--- Text under study Enclosed Below ---

I'm going to see how big of a difference it makes to calculate the likelihoods with my reduced catalog versus the full catalog (in terms of efficiency of selecting QSOs). Before I spend a bunch of time implementing Joe's suggestions.

Thursday, April 15, 2010

Reductions to QSO Catalog

At the suggestion of David and Joe I am reducing the number of objects in the QSO Catalog to speed up the likelihood calculation, and then multiplying the likelihoods by the amount we reduced them. Here is the code:
___________________
file2 = "/home/jessica/boss/R06New0.5-5.0.fits"
objs2 = mrdfits(file2, 1)

minz = 0.5
dz = 0.1
nzbin = 16
reduction = 10.

.com subsample.pro
reducedlow = subsample(minz, dz, nzbin, objs2, reduction)

minz = 2.1
dz = 0.1
nzbin = 29
reduction = 2.
reducedhigh = subsample(minz, dz, nzbin, objs2, reduction)

newQSOcatalog = [reducedlow,reducedhigh]

outfile = "./reducedQSOCatalog.fits"
mwrfits, newQSOcatalog, outfile, /create
___________________

Also in the logfile: ../logs/100415log.pro with this code. The above code uses the function subsample.pro which is in the likelihood directory.

Monday, April 12, 2010

Parallelizing Likelihood

I spent most of yesterday and today parallelizing the likelihood to make it compute faster. This is how it works:

Start with a list of potential targets that you want to compute the likelihoods on.
Split up the targets into junks of 1000 objects using the function splitTargets (in the likelihood directory).
This will create separate fits files for every 1000 objects in your set, and save them to the current directory with the format: targetfile#.fits, where # will range from 0 to (number of targets / 1000).
Go to the directory with the target files and run the following script: likelihood.script (also in the likelihood directory)
The likelihood script loops through all files in the current directory of the format targetfile*.fits and via qsub runs the likelihood on each fits file and outputs the result into a file likefile#.fits.
This took about 2.5 hours to run on 775,000 targets and just depends on how many jobs are in the queue. Running the likelihood on each 1000 object file takes about 10 minutes.
Then use the mergelikelihoods function (in the likelihood directory) to read all the likefile#.fits and merge them into one likelihood file.

--- End of Enclosed Text under study ---

Work item >>
According to the blog excerpt on QSO catalog reduction and likelihood computation, which function is used to split the targets into sets of 1000 objects? Please give only its name.

--- Source information Enclosed Below ---

1. Zr2TaGe6 in C222, (001) surface, 6.9 Å film: HISS electronic density of states near the Fermi level (within about 0.2 eV) 0.500 states/eV per atom
2. monoclinic AgInSn3 in C2/m, (001) slab, film 5.8 angstroms in thickness: LDA (remark: doubtful: it includes the strain energy of another functional's geometry) surface energy per unit area 0.45 J/m2
3. Ba2In2O5 in Pmm2, neutral H interstitial, 36-atom cell: PBEsol M_tot per cell 0.926 μB, maximum local spin moment 0.125 μB
4. monoclinic Cd3SeTe2 in Cc: SOGGA (remark: doubtful: it includes the strain energy of another functional's geometry) heat of formation -0.38 eV per atom
5. orthorhombic AsIn2P in Pmc21, (010) slab, film 7.3 angstroms in thickness: HLE17 CBM depth below vacuum 4.81 eV
6. monoclinic AlAs5B2Ga2 in Cm, carbon on the boron site (CB) (site 1 of 2), 1-in-12 replacement: r2SCAN (remark: doubtful) energy of substitution 2.94 eV
7. MnSn2SbO8 in Cmmm, Al substituting for Sn, 1 in 4: HSE06 electronic density of states near the Fermi level (within about 0.4 eV) 0.000 states/eV per atom, M_tot per cell 7 μB, maximum local spin moment 3.516 μB
8. rhombohedral HfLi2O6Te in R3, nitrogen on the oxygen site (NO) (4-fold site), 1-in-24 replacement: r2SCAN M_tot per cell 1 μB, maximum local spin moment 0.703 μB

--- End of Enclosed Source information ---

Solution for this problem >>
splitTargets